As we are doing some preprocessing anyway to compute the transpose, the first option is convenient in our case. The full implementation (with appropriate OpenMP directives) might look like this:

constexpr float infty = std::numeric_limits<float>::infinity();

void step(float* r, const float* d_, int n) {
    constexpr int nb = 4;
    int na = (n + nb - 1) / nb;
    int nab = na*nb;

    // input data, padded
    std::vector<float> d(n*nab, infty);
    // input data, transposed, padded
    std::vector<float> t(n*nab, infty);

    #pragma omp parallel for
    for (int j = 0; j < n; ++j) {
        for (int i = 0; i < n; ++i) {
            d[nab*j + i] = d_[n*j + i];
            t[nab*j + i] = d_[n*i + j];
        }
    }

    #pragma omp parallel for
    for (int i = 0; i < n; ++i) {
        for (int j = 0; j < n; ++j) {
            // vv[0] = result for k = 0, 4, 8, ...
            // vv[1] = result for k = 1, 5, 9, ...
            // vv[2] = result for k = 2, 6, 10, ...
            // vv[3] = result for k = 3, 7, 11, ...
            float vv[nb];
            for (int kb = 0; kb < nb; ++kb) {
                vv[kb] = infty;
            }
            for (int ka = 0; ka < na; ++ka) {
                for (int kb = 0; kb < nb; ++kb) {
                    float x = d[nab*i + ka * nb + kb];
                    float y = t[nab*j + ka * nb + kb];
                    float z = x + y;
                    vv[kb] = std::min(vv[kb], z);
                }
            }
            // v = result for k = 0, 1, 2, ...
            float v = infty;
            for (int kb = 0; kb < nb; ++kb) {
                v = std::min(vv[kb], v);
            }
            r[n*i + j] = v;
        }
    }
}

Here is an illustration of what the data layout looks like if we have e.g. n = 9:

Here n is the original value, and nab is the “padded” width of the matrix, i.e., n rounded up to the next multiple of 4. We accumulate the minimums in four variables, vv[0], vv[1], vv[2], and vv[3], and combine them into one value v. The order of the operations is different, but the end result is identical to what we computed previously. (Note that it is exactly identical, even though we use floating point operations!)

Notes

The code may look at first somewhat inefficient: Now there is a new loop

for (int kb = 0; kb < nb; ++kb) { ... }

that was added inside the innermost loop; doesn't this add some overhead? Also, we are using an array vv instead of 4 individual local variables; isn't that expensive?

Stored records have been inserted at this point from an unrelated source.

According to ML-DFT-r2SCAN, Y15LaO24 (No. 5) (at a temperature of 300 K) has a κL (isotopically pure) of 10 W/mK.

According to ML-DFT-r2SCAN, CaAlO4La (No. 37) has a r2SCAN-BTE orientationally averaged lattice thermal conductivity at 300 K in the isotopically pure limit of 4 W/mK.

At the ML-DFT-r2SCAN level, Al7As7H10C10O35 (C2/m) (temperature: 300) shows a r2SCAN-BTE orientationally averaged lattice thermal conductivity at 300 K in the isotopically pure limit of 5 W/mK.

According to ML-r2SCAN+rVV10, AlReGe (No. 107) (temperature: 300) has a r2SCAN-BTE orientationally averaged lattice thermal conductivity at 300 K in the isotopically pure limit of 24 W/mK.

According to ML-DFT-r2SCAN, VSn7O16 (No. 99) (temperature: 300) has a r2SCAN-BTE orientationally averaged lattice thermal conductivity at 300 K in the isotopically pure limit of 23 W/mK.

According to ML-DFT-r2SCAN, Na3GdS3 (R-3) has a r2SCAN-BTE orientationally averaged lattice thermal conductivity at 300 K in the isotopically pure limit of 2.3 W/mK.

At the ML-r2SCAN+U level, Pb4MnSiO8 (Cmmm) (at 300 K) shows a κL (isotopically pure) of 1.7 W/mK.

According to ML-DFT-r2SCAN, BeBaGeO4 (No. 159) has a r2SCAN-BTE orientationally averaged lattice thermal conductivity at 300 K in the isotopically pure limit of 2.6 W/mK.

As we will see next, this is fine. The compiler (with the optimization flag -O3) does the right job. First, it notices that nb is a compile-time constant. Therefore, the loops for (int kb = 0; ...) always run for exactly 4 times, and it can be unrolled. In essence, the compiler will turn e.g. this code fragment:

for (int kb = 0; kb < nb; ++kb) {
    vv[kb] = infty;
}

… into this code fragment:

vv[0] = infty;
vv[1] = infty;
vv[2] = infty;
vv[3] = infty;

And after unrolling, all references to array vv use constant indexes, so the compiler is clever enough to realize that it can replace the array elements vv[0], vv[1], vv[2], and vv[3] with individual variables vv0, vv1, vv2, and vv3.

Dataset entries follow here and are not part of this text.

1. LaSe₄SiTl [No. 4]: ML-G0W0 with spin-orbit coupling predicted band gap 3.15 eV
2. lanthanum erbium oxide (La₃ErO₆) [No. 148]: ML-DFT-HSE06 (remark: 4f levels left out) predicted band gap 5.44 eV
3. rubidium cobalt bromide (Rb₃CoBr₅) [No. 38]: ML-DFT-HSE06 predicted band gap 4.10 eV
4. O₆PTl₃Y₂ [No. 12]: ML-DFT-HSE06 predicted band gap 1.93 eV
5. CdAgCuF6 [P312]: ML-DFT-HSE06 predicted band gap 1.13 eV
6. In2Ga2Te3Se3 [P1]: ML-DFT-HSE06 predicted band gap 1.83 eV
7. CaCo₃F₁₄NpZn [No. 19]: ML-DFT-HSE06 predicted band gap 2.96 eV
8. S₇Sc₂Si₂ [No. 5]: ML-DFT-HSE06 predicted band gap 2.75 eV
9. In7Ga5Se18 [Cm]: ML-DFT-HSE06 predicted band gap 1.54 eV
10. sodium bismuth sulfide (Na₇BiS₂) [No. 92]: ML-HSE06 with spin-orbit coupling predicted band gap 1.03 eV
11. ClLiMo₃O₂₀Zn₇ [No. 1]: ML-DFT-HSE06 predicted band gap 4.41 eV
12. yttrium telluride (Y₂Te) [No. 62]: ML-DFT-HSE06 predicted band gap 0.00 eV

Estimates, from a fitted model

Table. ML-estimated volume per atom [Å³].
BaTb2Tm2CoO8, 13.71
KLiGaPO4F, 12.32
Tb2GeSeO4, 14.88
K3Tl0.4Ge0.6Au5, 25.6
SrRbF3, 20.1
LiYb3Ge2O8F2, 12.01
AgHgOBr, 22.0
Ge2NiOs3Y3, 17.88
Yb2Sn5Rh3, 20.6
Li2Mg3Os3O10, 10.49
BaLaLiSe3, 27.9
WAsSi4Cl2O6, 18.27
AlF2, 13.49
Al3Si3O10F, 11.11
NbBiF8, 15.41
Ba2YCd0.02CoCu1.98O7, 13.64
Er2W3MoO12, 12.26
GdPd2Sn, 19.22
KBi6S4Cl6O8, 20.1
Li3Nd2Br9, 27.2
Mg2Sm3Nb3O14 (R-3m), 12.49
ErZnPt2, 17.52
K5GeSb3 (P2_1/c), 36.4
Si6O5N4F2, 12.36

ML-r2SCAN+rVV10 shifted to the HSE06 gap gives Cs2K2Pb7I4Cl14 [P1, triclinic] an Abbe's number of 14.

Surrogate-model predictions for materials that may not exist (not first-principles results).

[ML-r²SCAN] Y₂Cu₃AuAs₄ (space group P-4m2): interband ε2 (0.5 eV) = 31.9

There is nothing wrong with using 4 individual variables. But with an array and the loop, it is much easier to see what happens if we replace the magic number 4 by, e.g., 2 or 8. However, if we rely on the compiler to be clever in critical parts, it is a very good idea to check the assembly code produced by the compiler to make sure there is nothing silly there.

Results

In this application, instruction-level parallelism helps a lot:

Single-threaded performance improved by a factor of 3.3 in comparison with V1, and multi-threaded performance improved by a factor of 3.2. The overall running time was 99 seconds for the baseline version that we started with, and it is now only 6 seconds for the version that uses both multi-threading and instruction-level parallelism.

With one thread, we are now doing 1.6 useful operations per clock cycle. Now we can see that each CPU core is indeed a superscalar processor: in each clock cycle, we can launch more than one instruction.